Having played for Leeds United, Manchester City, and Liverpool—three clubs known in part for an enmity towards Manchester United—James Milner isn’t a player many United fans will have any fond feelings for.
While that anti-United career path might not have been planned out in advance, it’s one that suits him just fine. And it suits his father, too, who as a Leeds supporter Milner says raised him to dislike Manchester’s red side.
“It’s true,” Milner told FourFourTwo when asked about a story saying his father banned him wearing red growing up as it was the colour of United. “Leeds fans are brought up to dislike Manchester United, as rivals, so red wasn’t allowed.

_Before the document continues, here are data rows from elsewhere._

Relaxed structures from a DFT study of these cases:
- bis(cyclopentadienyl)ruthenium adsorbed on a full inhibitor layer of acetylacetone (enol) (bound by Hacac + NH2* → C5H7O2* + NH3; 3.4 per nm²) on amorphous Si3N4 with 4.3 NH2 and 4.3 NH per nm²
- the reaction N-H* + RuCp2 → N-Ru(C5H5)* + CpH (RuCp2 = bis(cyclopentadienyl)ruthenium) at a full inhibitor layer of acetylacetone (enol) (bound by Hacac + NH2* → C5H7O2* + NH3; 3.4 per nm²) on amorphous Si3N4 with 4.3 NH2 and 4.3 NH per nm²
- the reaction [C5H7O2]* + RuCp2 → C5H5* + [C5H7O2]Ru(C5H5) (RuCp2 = bis(cyclopentadienyl)ruthenium) at a full inhibitor layer of acetylacetone (enol) (bound by Hacac + NH2* → C5H7O2* + NH3; 3.4 per nm²) on amorphous Si3N4 with 4.3 NH2 and 4.3 NH per nm²
- bis(cyclopentadienyl)ruthenium adsorbed on a full inhibitor layer of acetylacetone (enol) (bound by Hacac + NH2* → C5H7O2* + NH3; 3.4 per nm²), less one molecule per cell, on amorphous Si3N4 with 4.3 NH2 and 4.3 NH per nm²
- the reaction N-H* + RuCp2 → N-Ru(C5H5)* + CpH (RuCp2 = bis(cyclopentadienyl)ruthenium) at a full inhibitor layer of acetylacetone (enol) (bound by Hacac + NH2* → C5H7O2* + NH3; 3.4 per nm²), less one molecule per cell, on amorphous Si3N4 with 4.3 NH2 and 4.3 NH per nm²
- the reaction [C5H7O2]* + RuCp2 → C5H5* + [C5H7O2]Ru(C5H5) (RuCp2 = bis(cyclopentadienyl)ruthenium) at a full inhibitor layer of acetylacetone (enol) (bound by Hacac + NH2* → C5H7O2* + NH3; 3.4 per nm²), less one molecule per cell, on amorphous Si3N4 with 4.3 NH2 and 4.3 NH per nm²

They can include metastable forms and reference structures, such as a clean host or a free molecule. Learned potentials proposed many of the starting structures, and made any amorphous part.

A slab (C30H58N42O8RuSi31), relaxed in r2SCAN+rVV10 with the first 39 atoms held:
170
Lattice="10.7284 0 0 0.5929 10.8538 0 0 0 30" pbc="T T F"
H 2.188 4.547 6
H 5.754 2.33 6.18
H 10.494 4.261 6.169
H 3.997 7.335 6.398
H 6.981 8.052 6.418
H 3.483 2.948 6.589
H 6.258 10.457 6.727
H 5.228 4.859 6.786
Si 1.007 4.577 6.898
H 1.956 8.568 7.009
H 10.335 1.802 7.178
N 3.734 6.919 7.282
Si 5.192 1.868 7.478
N 3.711 2.662 7.536
N 8.811 6.255 7.483
H 2.967 10.382 7.474
N 5.474 0.144 7.553
H 8.732 0.884 7.606
H 11.187 8.916 7.608
N 0.959 6.191 7.706
Si 7.428 7.49 7.714
N 8.138 0.096 7.828
Si 4.791 5.75 7.882
Si 2.231 7.385 7.867
N 10.335 8.554 8.019
N 1.193 3.546 8.275
Si 10.277 6.88 8.401
N 3.258 10.443 8.433
Si 10.619 2.415 8.501
N 6.178 6.616 8.522
Si 6.697 0.455 8.707
N 6.376 2.136 8.839
Si 2.889 3.427 8.774
Si 9.291 9.658 8.783
Si 8.696 4.95 8.914
N 7.897 8.588 8.904
N 9.094 3.269 8.985
N 3.942 4.813 9.137
N 2.371 7.853 9.543
N 0.545 1.133 9.549
Si 2.266 0.798 9.613
Si 3.489 9.265 9.637
Si 7.495 3.026 9.839
N 9.794 5.967 9.786
N 7.275 4.739 9.897
N 3.067 2.274 10.005
N 4.987 8.64 10.02
Si 6.646 8.92 10.043
Si 6.426 6.2 10.215
N 7.115 10.531 10.347
N 9.66 10.514 10.311
Si 3.931 5.099 10.823
N 3.432 10.571 10.806
Si 10.542 0.256 10.889
Si 1.965 7.076 11.108
N 7.05 7.585 11.091
N 5.014 6.292 11.244
N 2.313 5.343 11.318
Si 10.025 5.756 11.449
N 7.775 2.436 11.45
Si 8.444 10.346 11.511
Si 3.666 2.451 11.619
N 4.655 3.793 11.598
Si 4.706 7.955 11.635
N 0.98 9.684 11.63
N 11.107 7.057 11.74
N 10.514 4.111 11.78
N 3.039 7.99 12.144
N 4.756 1.271 12.195
N 10.502 1.362 12.243
Si 9.432 2.765 12.281
Si 1.418 4.228 12.333
Si 4.397 10.703 12.261
Si 10.654 8.57 12.432
N 8.97 8.862 12.365
Si 6.454 1.72 12.53
H 5.098 4.063 12.466
N 8.727 6.032 12.534
Si 7.932 7.517 12.52
N 2.224 2.707 12.598
N 5.292 9.279 12.604
N 7.43 0.392 12.913
Si 2.158 9.353 12.87
Si 1.272 1.369 13.203
H 8.533 5.289 13.202
N 2.954 10.836 13.311
H 5.326 9.088 13.609
O 6.251 2.865 13.726
H 3.701 5.961 13.681
H 7.752 10.654 13.69
N 9.054 3.231 13.873
O 1.191 4.869 13.882
O 6.998 7.588 13.915
N 0.878 8.778 13.884
H 3.775 4.25 14.167
H 9.777 3.711 14.404
H 8.623 2.542 14.473
H 6.278 5.207 14.504
C 3.49 5.257 14.488
H 1.006 8.079 14.604
O 0.711 1.603 14.748
H 9.471 0.04 14.819
C 2.045 5.249 14.825
O 5.539 0.258 14.927
C 6.312 3.138 15.026
H 9.328 8.535 14.955
H 9.299 6.776 15.056
O 4.422 8.126 15.084
C 7.391 7.714 15.19
H 3.334 1.738 15.262
C 6.623 4.567 15.316
H 7.707 4.693 15.407
H 4.082 5.536 15.352
C 8.85 7.689 15.453
C 9.193 0.177 15.865
C 1.356 1.292 15.895
C 5.699 0.884 15.979
H 9.011 1.243 16.013
C 6.107 2.264 16.048
C 2.656 1.981 16.085
H 2.494 3.063 16.072
O 10.102 4.864 16.102
C 1.628 5.595 16.074
C 5.056 7.961 16.126
H 8.879 10.473 16.091
C 6.495 7.841 16.206
H 6.174 4.884 16.254
H 9.065 7.768 16.516
C 0.309 5.454 16.647
H 2.398 5.974 16.732
C 0.836 0.438 16.805
C 10.889 10.575 16.78
H 3.122 1.706 17.029
H 6.204 2.69 17.038
H 6.927 7.855 17.199
H 5.126 10.44 17.194
C 5.422 0.206 17.299
H 3.295 8.21 17.335
C 4.318 7.852 17.445
H 6.856 10.403 17.539
H 9.479 3.044 17.585
O 10.703 9.643 17.563
H 1.451 0.219 17.67
H 4.299 6.801 17.755
H 10.855 7.173 17.906
C 10.866 6.082 18.009
H 5.303 0.915 18.118
H 4.828 8.397 18.241
C 8.688 2.923 18.31
H 7.786 4.97 18.362
H 9.944 5.741 18.473
C 7.79 3.954 18.727
H 0.984 5.841 18.657
H 8.843 0.772 18.924
C 8.348 1.728 19.015
C 6.891 3.397 19.691
C 7.24 2.021 19.871
H 6.095 3.921 20.198
H 1.066 3.763 20.259
Ru 8.928 3.263 20.449
H 6.753 1.324 20.536
C 0.259 3.733 20.975
H 10.219 5.838 20.97
C 10.149 4.829 21.347
H 0.266 1.597 21.651
C 10.564 2.585 21.713
C 9.209 4.358 22.313
C 9.466 2.971 22.54
H 8.443 4.949 22.792
H 8.925 2.328 23.216

A slab (C30H58N42O8RuSi31), relaxed in r2SCAN+rVV10 with the first 39 atoms held:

“I didn’t have any red shirts or anything, and the first time I ever wore it was probably for England. He did joke when I signed for Liverpool that it was the first time he’d be happy to see me regularly in red.”
For a while, though, it didn’t seem certain Milner would be wearing red often or for long, as the year after he joined the club Brendan Rodgers was sacked and Jürgen Klopp arrived—and Milner’s minutes started to dry up.
A bench role was followed by his reinvention as a left back—an experience Milner admits he didn’t love but was willing to undertake for the sake of the team—and questions of what the future held for the veteran.
After leading the Champions League in assists last season and kicking off 2018-19 as the first name on the teamsheet in midfield, though, nobody’s asking if Milner still has what it takes to play regularly for a top side targeting titles and trophies.
At some point, though, when the legs do start to go—something it’s easy to imagine is still years off for the 32-year-old when—Milner says he might take a crack at playing goalkeeper somewhere. Just to check it off the list.
“It’s the only one to tick off,” he joked. “I’ve done every outfield position! I’d definitely put my hand up. The only problem would be my height—other than that, I’d stick my head in where it hurts!”